For my father’s family money was tight. His family lived on Whittington Avenue, on the other side of West Mountain.  Because there were lots of mouths to feed, Dad always had several jobs to help the family. In February of 1931 he was working as a stock boy at a drug store down town.  Because he was only eight he couldn’t handle the cash register but he cleaned up and made deliveries.

That year there was an enormous box of candy in the front window for Valentine’s Day.  Dad swore it was almost as big as he was. He couldn’t stop staring at the silky read heart shaped box and he knew he had to get that candy for his one true love…Ann Stell.

For two weeks he worked extra hours, even skipping school twice, to save up enough money to buy my mom the giant box of candy. On Valentine’s Day he had just enough money to buy his true love the chocolate she deserved. Proudly, he marched up Prospect Avenue carrying the heart shaped box in both hands.  He climbed the steps to her front door and rang the door ball.

After a moment her maid, Miss Willie answered the door and called for Ann to come down stairs.

Grinning, dad tried to hand my mom the box of chocolates but she shook her head and said, “I’m sorry, my mother doesn’t let me eat cheap candy.”

When she went inside dad trudged back down the steps, then sat down on the curb in front of her house and ate chocolate until he threw up.

Mom really  hated that story. So, in her defense, I will tell you she was very very spoiled and sometimes used her good fortune to take care of Dad.   Every Christmas, when they were little, she would ask for things like Erector Sets,  Army toys and sets of paint, knowing she would get everything on her list. Obviously she was asking for stuff my dad wanted. It’s true, she broke his heart over and over but then she did her best to put it back together.
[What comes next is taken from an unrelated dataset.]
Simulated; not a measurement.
{"formula": "Nd3UO6Cl3", "space_group": "P6_3/m", "property": "infrared spectrum", "method": {"name": "r²SCAN, from the harmonic vibrations at Γ and the Born charges", "program": "our DFT code", "known_error": "In our tests of r²SCAN on 200 measured infrared and Raman lines of 41 crystals, half of the frequencies were within 1.6% and nine in ten within 7%, soft ones worst, but no intensity was compared with a measurement; none of those tests used our PAW files with 4f in the core."}, "notes": ["By symmetry, the optical modes are 7Ag + 5E1g + 8E2g, seen in Raman spectra alone; 5Au + 7E1u, seen in infrared spectra alone; and 6Bg + 7Bu + 5E2u, seen in neither.", "Only a few kinds of bond are examined in naming a mode's motion, so it may also stretch others.", "The lines are at their harmonic, transverse frequencies. Stability away from Γ wasn't calculated. Intensities are areas, averaged over directions and for a mole of the formula as it's written. A relative one has the largest as 100, and is null where symmetry forbids the line. Brackets give the direction of the field that is absorbed. Only the main shares of the kinetic energy are given.", "In our test on UO₂F₂, two programs' U–O stretches differed by 5 to 7%.", "The values leave out spin–orbit coupling.", "The remaining notes are on the crystal's structure and ground state.", "Nd is calculated as trivalent, with its 4f electrons held in the core, so their moment and levels are left out. Its PAW file is pslibrary's, regenerated with an added f projector that was set by agreement with VASP.", "Where empty 5f levels set the gap, that in r²SCAN can be far narrower than a hybrid functional's, and we haven't tested it against measurement.", "With spin–orbit coupling a gap in r²SCAN is usually too narrow, so it needn't be nearer the real one than the gap without.", "The ground state's values with spin–orbit coupling are our DFT code's without it, plus the changes that VASP finds in r²SCAN, since our DFT code can't add it with our PAW files that hold 4f electrons in the core."], "caution": "Some of these results are doubtful; see the notes after them.", "structure": {"cell": {"a": 9.412, "c": 5.552}, "sites": [["Nd", "6h", 0.4047, 0.0905, 0.25], ["U", "2c", "1/3", "2/3", 0.25], ["O", "12i", 0.151, 0.5164, 0.006], ["Cl", "6h", 0.0587, 0.8104, 0.25]], "relaxed_in": "r²SCAN", "starting_structure": "a calculated one from the Materials Project"}, "values": {"infrared_active_lines": 12, "strongest_line_cm-1": 521, "its_intensity_km_per_mol": 2164, "total_intensity_km_per_mol": 9618, "highest_polar_longitudinal_frequency_cm-1": 601, "lines": [{"frequency_cm-1": 72, "symmetry": "E2g", "relative_intensity": null, "raman_active": true, "kinetic_energy": "Nd 49%, U 45%"}, {"frequency_cm-1": 74, "symmetry": "Bg", "relative_intensity": null, "raman_active": false, "kinetic_energy": "Nd 49%, U 44%"}, {"frequency_cm-1": 84, "symmetry": "E1u (⊥ c)", "relative_intensity": 20, "raman_active": false, "kinetic_energy": "Nd 58%, Cl 25%"}, {"frequency_cm-1": 84, "symmetry": "E2u", "relative_intensity": null, "raman_active": false, "kinetic_energy": "Nd 85%"}, {"frequency_cm-1": 87, "symmetry": "Bu", "relative_intensity": null, "raman_active": false, "kinetic_energy": "Nd 89%"}, {"frequency_cm-1": 93, "symmetry": "Ag", "relative_intensity": null, "raman_active": true, "kinetic_energy": "Nd 96%"}, {"frequency_cm-1": 102, "symmetry": "E2g", "relative_intensity": null, "raman_active": true, "kinetic_energy": "Nd 75%, Cl 23%"}, {"frequency_cm-1": 108, "symmetry": "E1g", "relative_intensity": null, "raman_active": true, "kinetic_energy": "Nd 82%, Cl 15%"}, {"frequency_cm-1": 113, "symmetry": "Au (∥ c)", "relative_intensity": 1, "raman_active": false, "kinetic_energy": "Cl 57%, O 27%, U 16%"}, {"frequency_cm-1": 121, "symmetry": "E2g", "relative_intensity": null, "raman_active": true, "kinetic_energy": "Cl 72%, Nd 25%"}, {"frequency_cm-1": 134, "symmetry": "E1u (⊥ c)", "relative_intensity": 13, "raman_active": false, "kinetic_energy": "Cl 45%, Nd 33%, U 20%"}, {"frequency_cm-1": 135, "symmetry": "Au (∥ c)", "relative_intensity": 30, "raman_active": false, "kinetic_energy": "Nd 41%, Cl 28%, O 20%"}, {"frequency_cm-1": 140, "symmetry": "Bu", "relative_intensity": null, "raman_active": false, "kinetic_energy": "Nd 50%, Cl 38%"}, {"frequency_cm-1": 145, "symmetry": "E1g", "relative_intensity": null, "raman_active": true, "kinetic_energy": "Cl 82%, Nd 16%"}, {"frequency_cm-1": 145, "symmetry": "Ag", "relative_intensity": null, "raman_active": true, "kinetic_energy": "Nd 57%, Cl 43%"}, {"frequency_cm-1": 149, "symmetry": "Bg", "relative_intensity": null, "raman_active": false, "kinetic_energy": "Nd 35%, O 34%, U 23%"}, {"frequency_cm-1": 150, "symmetry": "Bu", "relative_intensity": null, "raman_active": false, "kinetic_energy": "Cl 75%, Nd 18%"}, {"frequency_cm-1": 154, "symmetry": "E1u (⊥ c)", "relative_intensity": 26, "raman_active": false, "kinetic_energy": "Nd 53%, U 22%, Cl 19%"}, {"frequency_cm-1": 159, "symmetry": "E2g", "relative_intensity": null, "raman_active": true, "kinetic_energy": "Nd 45%, U 41%"}, {"frequency_cm-1": 177, "symmetry": "E2u", "relative_intensity": null, "raman_active": false, "kinetic_energy": "Cl 91%"}, {"frequency_cm-1": 187, "symmetry": "Ag", "relative_intensity": null, "raman_active": true, "kinetic_energy": "Cl 73%, Nd 25%"}, {"frequency_cm-1": 188, "symmetry": "Ag", "relative_intensity": null, "raman_active": true, "kinetic_energy": "Cl 79%, Nd 21%"}, {"frequency_cm-1": 189, "symmetry": "Bu", "relative_intensity": null, "raman_active": false, "kinetic_energy": "Cl 61%, Nd 33%"}, {"frequency_cm-1": 191, "symmetry": "Bg", "relative_intensity": null, "raman_active": false, "kinetic_energy": "Cl 80%"}, {"frequency_cm-1": 197, "symmetry": "E1u (⊥ c)", "relative_intensity": 25, "raman_active": false, "kinetic_energy": "Cl 93%"}, {"frequency_cm-1": 199, "symmetry": "E1g", "relative_intensity": null, "raman_active": true, "kinetic_energy": "O 96%", "motion": "turns UO₆ groups"}, {"frequency_cm-1": 200, "symmetry": "E2g", "relative_intensity": null, "raman_active": true, "kinetic_energy": "Cl 90%"}, {"frequency_cm-1": 206, "symmetry": "E2u", "relative_intensity": null, "raman_active": false, "kinetic_energy": "O 85%", "motion": "turns UO₆ groups"}, {"frequency_cm-1": 232, "symmetry": "Au (∥ c)", "relative_intensity": 1, "raman_active": false, "kinetic_energy": "O 62%, U 27%", "motion": "bends UO₆ groups"}, {"frequency_cm-1": 296, "symmetry": "Bg", "relative_intensity": null, "raman_active": false, "kinetic_energy": "O 75%", "motion": "bends UO₆ groups"}, {"frequency_cm-1": 304, "symmetry": "Bu", "relative_intensity": null, "raman_active": false, "kinetic_energy": "O 68%, Cl 22%", "motion": "turns UO₆ groups"}, {"frequency_cm-1": 309, "symmetry": "E1u (⊥ c)", "relative_intensity": 87, "raman_active": false, "kinetic_energy": "O 85%", "motion": "bends UO₆ groups"}, {"frequency_cm-1": 329, "symmetry": "E2u", "relative_intensity": null, "raman_active": false, "kinetic_energy": "O 98%", "motion": "bends UO₆ groups"}, {"frequency_cm-1": 330, "symmetry": "Ag", "relative_intensity": null, "raman_active": true, "kinetic_energy": "O 98%", "motion": "turns UO₆ groups"}, {"frequency_cm-1": 343, "symmetry": "Au (∥ c)", "relative_intensity": 80, "raman_active": false, "kinetic_energy": "O 86%", "motion": "bends UO₆ groups"}, {"frequency_cm-1": 351, "symmetry": "Bg", "relative_intensity": null, "raman_active": false, "kinetic_energy": "O 84%", "motion": "bends UO₆ groups"}, {"frequency_cm-1": 364, "symmetry": "E1g", "relative_intensity": null, "raman_active": true, "kinetic_energy": "O 99%", "motion": "bends UO₆ groups"}, {"frequency_cm-1": 399, "symmetry": "E2g", "relative_intensity": null, "raman_active": true, "kinetic_energy": "O 91%", "motion": "bends UO₆ groups"}, {"frequency_cm-1": 406, "symmetry": "E2u", "relative_intensity": null, "raman_active": false, "kinetic_energy": "O 98%", "motion": "stretches U–O antisymmetrically"}, {"frequency_cm-1": 415, "symmetry": "E2g", "relative_intensity": null, "raman_active": true, "kinetic_energy": "O 98%", "motion": "bends UO₆ groups"}, {"frequency_cm-1": 469, "symmetry": "Ag", "relative_intensity": null, "raman_active": true, "kinetic_energy": "O 100%", "motion": "bends UO₆ groups"}, {"frequency_cm-1": 471, "symmetry": "E1u (⊥ c)", "relative_intensity": 3, "raman_active": false, "kinetic_energy": "O 96%", "motion": "bends UO₆ groups"}, {"frequency_cm-1": 483, "symmetry": "E1g", "relative_intensity": null, "raman_active": true, "kinetic_energy": "O 99%", "motion": "stretches U–O antisymmetrically"}, {"frequency_cm-1": 499, "symmetry": "Au (∥ c)", "relative_intensity": 58, "raman_active": false, "kinetic_energy": "O 95%", "motion": "stretches U–O antisymmetrically"}, {"frequency_cm-1": 513, "symmetry": "Bu", "relative_intensity": null, "raman_active": false, "kinetic_energy": "O 99%", "motion": "bends UO₆ groups"}, {"frequency_cm-1": 521, "symmetry": "E1u (⊥ c)", "relative_intensity": 100, "raman_active": false, "kinetic_energy": "O 93%", "motion": "stretches U–O antisymmetrically"}, {"frequency_cm-1": 546, "symmetry": "Bg", "relative_intensity": null, "raman_active": false, "kinetic_energy": "O 95%", "motion": "stretches U–O antisymmetrically"}, {"frequency_cm-1": 588, "symmetry": "E2g", "relative_intensity": null, "raman_active": true, "kinetic_energy": "O 93%", "motion": "stretches U–O antisymmetrically"}, {"frequency_cm-1": 707, "symmetry": "Bu", "relative_intensity": null, "raman_active": false, "kinetic_energy": "O 99%", "motion": "stretches U–O symmetrically"}, {"frequency_cm-1": 713, "symmetry": "Ag", "relative_intensity": null, "raman_active": true, "kinetic_energy": "O 100%", "motion": "stretches U–O symmetrically"}]}, "ground_state": {"method": "r²SCAN", "program": "our DFT code", "energy_above_hull_meV_per_atom": 0, "magnetic_order_without_4f_moments": "none"}, "notes_on_the_results": {"notes": ["The second strongest line, at 309 cm⁻¹, is 87% as strong as the strongest, so a small error could make them change places.", "The Born charges, as means over directions and each element's atoms, are 4.26 for Nd, 6.33 for U, −2.47 for O and −1.43 for Cl. A line's dipole needn't follow from the mean Born charges, since their principal values run from −3.65 to −1.80 for O and from −1.89 to −0.98 for Cl.", "The remaining notes are on the crystal's structure and ground state.", "The ground state's band edges weren't searched for again with spin–orbit coupling, so its gap with that may be too wide."]}, "run_times": {"this_property": ["Our DFT code, r²SCAN DFPT Γ-point phonons, permittivity and Born charges with their ground state (26 atoms, 45 k-points, 96-point k-mesh for the field's response in a reduced basis): 18 min on 16 vCPUs (Intel Xeon)."]}}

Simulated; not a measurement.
{"material": "amorphous SiO₂/largely crystalline HfO₂ with an oxide layer of 50% Ce and 50% Gd", "family": "dipole layers between amorphous silica and largely crystalline hafnia", "design": {"dopant": "Ce", "codopant": "Gd", "share": 50}, "added_cations_1e14_per_cm2": {"Ce": 3.63, "Gd": 3.63}, "method": "Learned potentials made this structure. NEP89 quenched the two films, and PET-MAD relaxed them, and then, with every mass set to 25 u, melted the middle of the stack at 5000 K, held it at 3200 K for 4.5 ps, cooled it to 1400 K in 9 ps and then to 100 K, and relaxed it. r²SCAN in VASP at 420 eV (PAW, Γ point, dipole correction) then relaxed it for up to 12 steps, towards 0.12 eV/Å. Atoms tagged 0 stayed where the potentials put them, and those tagged 2 moved as one body. A threshold shift is the vacuum step of a blank, which is the same stack with a layer of HfO₂, less this stack's. The learned potential is poor for open 4f shells, so it melted Y in place of Gd, and only the DFT relaxation tells the two apart. There Gd is trivalent, with its 4f electrons held in the core, so their levels are left out of the gap. Our DFT code has no PAW file of Eu, Gd or Yb with 4f in the core, so VASP calculated these cells. The undoped ones are our DFT code's.", "check_against_measurements": "This method missed its check: for six elements, differences between mean shifts were 0.32 V off, where 0.25 was allowed and predicting no change gives 0.44. That supports a large change's direction, and not its size. The other quantities are unchecked. No measured shift was compared for Ce. Measured with Gd alone, in other stacks: about −0.35 V from a cap of unknown dose, though +0.11 V without the gate's silicon overlayer (Caraveo-Frescas et al., Applied Physics Letters, 2012).", "limits": "There is no silicon channel, gate metal or fixed charge, and the layer was put at the interface by hand. The potentials have no explicit long-range electrostatics. PET-MAD's energies favour large dipoles more than r²SCAN's do, so it probably exaggerates differences between layers. The slab's free faces can set its gap. The melt's height is fixed by an assumed volume for each oxide, which the added thickness mostly repeats.", "note": "This is one small glass. Its step scatters from glass to glass by 0.6 to 1.2 V, depending on the layer, so only the mean of many is a prediction. A state's shares are of its weight inside VASP's PAW spheres, and another division would give other shares.", "zero_of_the_shifts": "The blank only adds HfO₂ to HfO₂, which should shift nothing, yet its vacuum step lies 0.26 ± 0.05 V from that of the stack with no layer, for an unknown cause. So the zero of these shifts is unsure by about that much, and those from the blank were mostly more negative than the measured ones.", "threshold_shift_of_all_cells_V": {"mean": -0.372, "standard_error": 0.061, "cells": 125, "mean_from_the_stack_with_no_layer": -0.116}, "r2SCAN": {"vacuum_step_hafnia_less_silica_eV": -1.616, "slab_gap_eV": 0.817, "highest_filled_state_shares": {"Si": 0.01, "O": 0.94, "Hf": 0.0, "Gd": 0.04, "Ce": 0.0}, "lowest_empty_state_shares": {"Si": 0.0, "O": 0.01, "Hf": 0.0, "Gd": 0.0, "Ce": 0.99}, "threshold_shift_V": 0.015, "largest_force_left_eV_per_angstrom": 0.458, "dopants": {"Ce": {"effective_coordination_number": 5.5, "oxygen_bond_angstrom": 2.259, "share_of_its_oxygens_on_Si": 0.52, "share_of_its_oxygens_on_Hf": 0.52}, "Gd": {"effective_coordination_number": 4.92, "oxygen_bond_angstrom": 2.27, "share_of_its_oxygens_on_Si": 0.76, "share_of_its_oxygens_on_Hf": 0.24}}, "Si_O_Si_bridges": 37, "oxygens_on_one_Si": 22, "O_O_bonds": 0}, "structure_from_the_learned_potentials": {"cell_angstrom": [10.5, 10.5, 29.0], "elements": "Si Si Si Si O Si O O O O O O O O Si O Si O O O O Si Si O Si O Si Si O Si O Si O O Si O O Si Si O Si O O O Si O Si O O O O O O O O Si O O O Si O O O O O O Si O O O Si O O O O Hf Hf Hf O O Hf O Hf O Hf O O Hf O O Hf Hf O O Hf Hf O O Hf Hf O O O O Hf O O Hf O Hf O O Hf O O O O O O O Hf O O O O Hf Hf O O O O O Hf Hf O O O O O O O O Hf Hf Gd O Ce Ce Ce O O O O O O O O O Ce O Gd Gd O O O Gd", "tags": "1011010101001010100110011001000000101001000111001101111100101101010111101222222221111221111221211111112211122121212122121112112122111222121222221111111111111111111111", "positions_angstrom": [[3.134, 8.762, 11.974], [0.029, 0.477, 6.178], [3.731, 3.462, 14.512], [1.82, 2.735, 9.552], [0.359, 4.674, 5.538], [9.637, 0.751, 16.536], [9.82, 3.483, 7.56], [7.395, 0.624, 11.684], [0.684, 6.24, 7.748], [8.202, 4.783, 12.272], [0.181, 1.954, 5.526], [3.672, 9.9, 7.83], [0.26, 6.447, 10.443], [10.15, 7.222, 5.549], [4.67, 3.819, 9.485], [7.643, 7.976, 5.627], [0.001, 5.628, 9.098], [6.54, 6.491, 7.425], [8.519, 3.264, 5.258], [5.684, 10.198, 9.899], [9.286, 10.116, 13.43], [5.299, 6.483, 8.437], [2.772, 0.63, 7.228], [2.328, 2.92, 13.808], [7.236, 9.951, 10.441], [7.267, 3.893, 7.48], [9.726, 9.904, 8.698], [4.18, 6.419, 13.66], [4.418, 3.445, 7.929], [9.18, 8.419, 6.054], [9.658, 9.838, 5.378], [4.358, 3.107, 6.358], [4.987, 6.878, 5.347], [2.139, 1.494, 8.456], [9.308, 2.794, 14.268], [1.559, 10.446, 6.386], [1.589, 9.055, 12.479], [0.732, 6.16, 6.118], [6.57, 6.749, 5.837], [5.161, 7.951, 9.032], [3.713, 6.039, 6.009], [9.44, 8.628, 7.673], [3.912, 6.239, 7.613], [5.512, 2.909, 10.461], [4.429, 9.36, 9.252], [3.854, 4.798, 13.436], [8.556, 4.02, 8.435], [9.779, 0.637, 7.622], [4.147, 9.754, 12.773], [9.08, 3.334, 18.12], [2.232, 6.563, 5.616], [0.756, 4.076, 9.503], [5.31, 5.328, 9.567], [7.821, 8.629, 11.129], [8.443, 3.131, 9.734], [7.834, 0.367, 13.266], [7.074, 5.351, 5.187], [8.817, 5.601, 8.758], [8.181, 0.073, 16.503], [9.993, 3.36, 5.949], [3.559, 7.192, 12.335], [1.505, 2.08, 11.015], [3.708, 4.437, 5.661], [0.124, 9.552, 9.95], [3.584, 1.677, 6.27], [5.68, 6.665, 14.126], [7.146, 3.866, 5.855], [3.098, 3.714, 9.991], [3.282, 9.125, 10.392], [8.219, 10.362, 9.252], [9.112, 5.429, 13.393], [5.812, 2.971, 5.625], [7.498, 3.008, 20.037], [0.546, 6.764, 23.76], [7.55, 6.764, 23.753], [4.049, 0.145, 22.283], [5.799, 2.81, 23.383], [7.549, 0.147, 22.284], [5.799, 4.28, 21.991], [9.301, 6.809, 21.798], [9.298, 2.809, 23.39], [5.714, 0.435, 18.155], [4.01, 9.748, 18.473], [2.202, 3.196, 18.018], [0.657, 9.72, 18.553], [5.8, 6.808, 21.798], [9.3, 4.281, 21.999], [3.993, 4.288, 18.087], [10.352, 2.623, 13.05], [4.066, 5.65, 20.086], [7.347, 9.548, 18.222], [7.55, 5.395, 22.28], [7.545, 3.957, 23.811], [2.442, 5.756, 18.058], [0.549, 5.397, 22.286], [7.467, 4.468, 18.565], [4.027, 2.943, 19.715], [6.63, 10.223, 14.111], [2.257, 1.895, 19.676], [4.632, 0.175, 14.456], [0.555, 5.708, 20.071], [0.511, 2.991, 19.921], [2.296, 1.561, 21.801], [2.298, 9.533, 21.999], [9.264, 1.951, 19.741], [0.562, 0.413, 20.205], [0.632, 8.191, 19.901], [0.547, 0.147, 22.286], [5.801, 1.558, 21.8], [5.677, 7.026, 19.699], [2.295, 6.812, 21.802], [4.077, 0.442, 20.159], [4.049, 5.396, 22.282], [2.289, 8.495, 17.91], [4.051, 6.762, 23.756], [9.333, 8.804, 18.265], [9.298, 9.532, 21.994], [4.05, 3.955, 23.809], [0.38, 7.485, 15.62], [5.8, 9.53, 21.994], [5.794, 1.836, 19.626], [7.677, 0.434, 19.886], [7.415, 5.68, 20.161], [0.548, 1.515, 23.761], [9.096, 5.903, 18.167], [9.274, 7.212, 19.672], [2.299, 2.809, 23.386], [2.346, 0.483, 18.233], [7.547, 9.206, 23.811], [0.546, 9.207, 23.811], [3.876, 4.057, 16.013], [5.719, 5.806, 17.96], [2.325, 7.003, 19.649], [2.298, 8.06, 23.387], [4.05, 9.204, 23.81], [0.549, 3.958, 23.813], [5.589, 8.422, 18.156], [7.549, 1.515, 23.76], [3.939, 8.243, 19.924], [4.048, 1.513, 23.755], [2.299, 4.282, 21.997], [9.298, 1.56, 21.804], [5.799, 8.058, 23.383], [9.298, 8.059, 23.384], [1.264, 0.892, 12.956], [7.448, 8.171, 19.803], [2.07, 8.7, 15.51], [0.485, 4.502, 18.182], [9.017, 8.438, 15.329], [0.229, 10.056, 16.241], [0.254, 5.434, 13.057], [9.042, 4.349, 14.683], [7.969, 1.989, 13.708], [7.411, 8.027, 16.507], [2.51, 0.173, 14.608], [5.882, 3.266, 18.084], [8.887, 7.02, 13.622], [4.334, 9.425, 16.077], [1.56, 4.242, 12.12], [9.865, 2.03, 15.592], [5.397, 7.287, 16.179], [7.356, 2.984, 11.459], [4.732, 2.18, 14.326], [9.996, 0.989, 18.085], [3.34, 6.977, 14.975], [9.927, 8.185, 11.51]]}, "structure_after_r2SCAN": {"cell_angstrom": [10.5, 10.5, 29.0], "elements": "Si Si Si Si O Si O O O O O O O O Si O Si O O O O Si Si O Si O Si Si O Si O Si O O Si O O Si Si O Si O O O Si O Si O O O O O O O O Si O O O Si O O O O O O Si O O O Si O O O O Hf Hf Hf O O Hf O Hf O Hf O O Hf O O Hf Hf O O Hf Hf O O Hf Hf O O O O Hf O O Hf O Hf O O Hf O O O O O O O Hf O O O O Hf Hf O O O O O Hf Hf O O O O O O O O Hf Hf Gd O Ce Ce Ce O O O O O O O O O Ce O Gd Gd O O O Gd", "tags": "1011010101001010100110011001000000101001000111001101111100101101010111101222222221111221111221211111112211122121212122121112112122111222121222221111111111111111111111", "positions_angstrom": [[2.879, 8.81, 11.842], [0.029, 0.477, 6.178], [3.316, 3.602, 14.217], [1.788, 2.723, 9.527], [0.359, 4.674, 5.538], [9.405, 0.991, 16.17], [9.82, 3.483, 7.56], [7.317, 0.773, 11.56], [0.684, 6.24, 7.748], [7.966, 5.126, 12.081], [0.181, 1.954, 5.526], [3.672, 9.9, 7.83], [0.306, 6.324, 10.455], [10.15, 7.222, 5.549], [4.595, 3.823, 9.478], [7.643, 7.976, 5.627], [-0.005, 5.599, 9.052], [6.54, 6.491, 7.425], [8.519, 3.264, 5.258], [5.641, 10.212, 9.858], [9.096, 10.414, 13.398], [5.299, 6.483, 8.437], [2.772, 0.63, 7.228], [1.837, 3.12, 13.639], [7.191, 10.033, 10.395], [7.267, 3.893, 7.48], [9.726, 9.904, 8.698], [3.849, 6.466, 13.347], [4.418, 3.445, 7.929], [9.18, 8.419, 6.054], [9.658, 9.838, 5.378], [4.358, 3.107, 6.358], [4.987, 6.878, 5.347], [2.139, 1.494, 8.456], [9.002, 3.08, 14.044], [1.559, 10.446, 6.386], [1.355, 9.106, 12.427], [0.732, 6.16, 6.118], [6.57, 6.749, 5.837], [5.091, 7.928, 9.085], [3.713, 6.039, 6.009], [9.44, 8.628, 7.673], [3.912, 6.239, 7.613], [5.399, 2.838, 10.396], [4.387, 9.367, 9.242], [3.395, 4.885, 13.1], [8.556, 4.02, 8.435], [9.779, 0.637, 7.622], [3.925, 9.614, 12.777], [8.703, 3.538, 17.691], [2.232, 6.563, 5.616], [0.712, 4.071, 9.456], [5.307, 5.306, 9.561], [7.762, 8.73, 11.132], [8.456, 3.163, 9.752], [7.609, 0.576, 13.168], [7.074, 5.351, 5.187], [8.817, 5.601, 8.758], [7.923, 0.376, 16.161], [9.993, 3.36, 5.949], [3.209, 7.208, 12.033], [1.327, 2.125, 10.961], [3.708, 4.437, 5.661], [0.094, 9.518, 9.962], [3.584, 1.677, 6.27], [5.374, 6.606, 13.766], [7.146, 3.866, 5.855], [3.021, 3.737, 9.969], [3.156, 9.257, 10.314], [8.213, 10.38, 9.219], [8.799, 5.701, 13.289], [5.812, 2.971, 5.625], [7.144, 3.24, 19.624], [0.192, 7.006, 23.311], [7.195, 7.005, 23.304], [3.695, 0.386, 21.833], [5.444, 3.051, 22.934], [7.194, 0.388, 21.835], [5.444, 4.522, 21.541], [8.947, 7.05, 21.348], [8.944, 3.05, 22.94], [5.366, 0.65, 17.746], [3.67, 9.942, 18.103], [1.872, 3.394, 17.624], [0.346, 9.932, 18.151], [5.446, 7.049, 21.348], [8.945, 4.522, 21.55], [3.635, 4.495, 17.738], [9.912, 3.014, 12.707], [3.728, 5.871, 19.648], [6.986, 9.793, 17.834], [7.195, 5.636, 21.831], [7.19, 4.198, 23.361], [2.084, 5.955, 17.662], [0.195, 5.638, 21.836], [7.116, 4.668, 18.154], [3.668, 3.153, 19.323], [6.332, 10.464, 13.908], [1.895, 2.099, 19.247], [4.354, 0.375, 14.205], [0.184, 5.942, 19.627], [0.15, 3.221, 19.481], [1.941, 1.802, 21.351], [1.943, 9.774, 21.55], [8.902, 2.185, 19.316], [0.24, 0.634, 19.784], [0.272, 8.408, 19.476], [0.192, 0.388, 21.837], [5.446, 1.799, 21.351], [5.345, 7.249, 19.29], [1.941, 7.053, 21.353], [3.738, 0.67, 19.735], [3.694, 5.637, 21.832], [1.964, 8.691, 17.534], [3.696, 7.003, 23.307], [9.014, 9.004, 17.79], [8.943, 9.773, 21.545], [3.695, 4.196, 23.359], [0.189, 7.688, 15.297], [5.445, 9.771, 21.544], [5.436, 2.063, 19.205], [7.343, 0.676, 19.456], [7.087, 5.92, 19.724], [0.194, 1.756, 23.312], [8.736, 6.13, 17.713], [8.931, 7.424, 19.231], [1.944, 3.05, 22.937], [2.021, 0.675, 17.827], [7.193, 9.447, 23.361], [0.191, 9.448, 23.362], [3.536, 4.245, 15.679], [5.403, 6.011, 17.568], [1.972, 7.23, 19.225], [1.943, 8.301, 22.938], [3.695, 9.445, 23.361], [0.194, 4.199, 23.364], [5.244, 8.643, 17.803], [7.194, 1.756, 23.31], [3.585, 8.444, 19.532], [3.694, 1.754, 23.306], [1.944, 4.523, 21.548], [8.944, 1.802, 21.354], [5.445, 8.299, 22.934], [8.943, 8.3, 22.934], [0.763, 1.074, 12.845], [7.131, 8.406, 19.364], [1.857, 8.912, 15.121], [0.139, 4.704, 17.769], [8.81, 8.632, 15.251], [-0.013, 10.272, 15.89], [-0.052, 5.76, 13.005], [8.682, 4.597, 14.547], [7.669, 2.214, 13.616], [7.029, 8.382, 16.166], [2.262, 0.443, 14.31], [5.517, 3.483, 17.7], [8.515, 7.262, 13.566], [3.999, 9.603, 15.764], [1.137, 4.472, 11.912], [9.755, 2.247, 15.218], [5.126, 7.423, 15.799], [7.215, 3.178, 11.408], [4.352, 2.372, 13.945], [9.758, 1.242, 17.709], [3.062, 7.108, 14.656], [9.828, 8.115, 11.491]]}, "run_times": ["melt and quench of 2 cells with the learned potential PET-MAD, 64 runs (166 atoms): 2,301 to 6,951 s each on 4 vCPUs (AMD EPYC, Intel Xeon).", "r²SCAN relaxation in VASP, 128 runs (166 atoms): 1,410 to 22,341 s each on 16 vCPUs (AMD EPYC, Intel Xeon).", "HSE06 single point in VASP, 4 runs (166 atoms): 1,555 to 2,785 s each on 16 vCPUs (AMD EPYC, Intel Xeon)."]}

4 thoughts on “Almost A Love Story”

  1. Thank you for this story! A little peep into a branch of the family I never got to know….
    I was only at that tall, white house on Prospect once to see Aunt Ruth in her later years, not long before she sold it or moved away…. But in the 8 yrs – about 1987 to about 95- I liked knowing that I once had family who lived there… I never knew cousin Ann or that she had a daughter!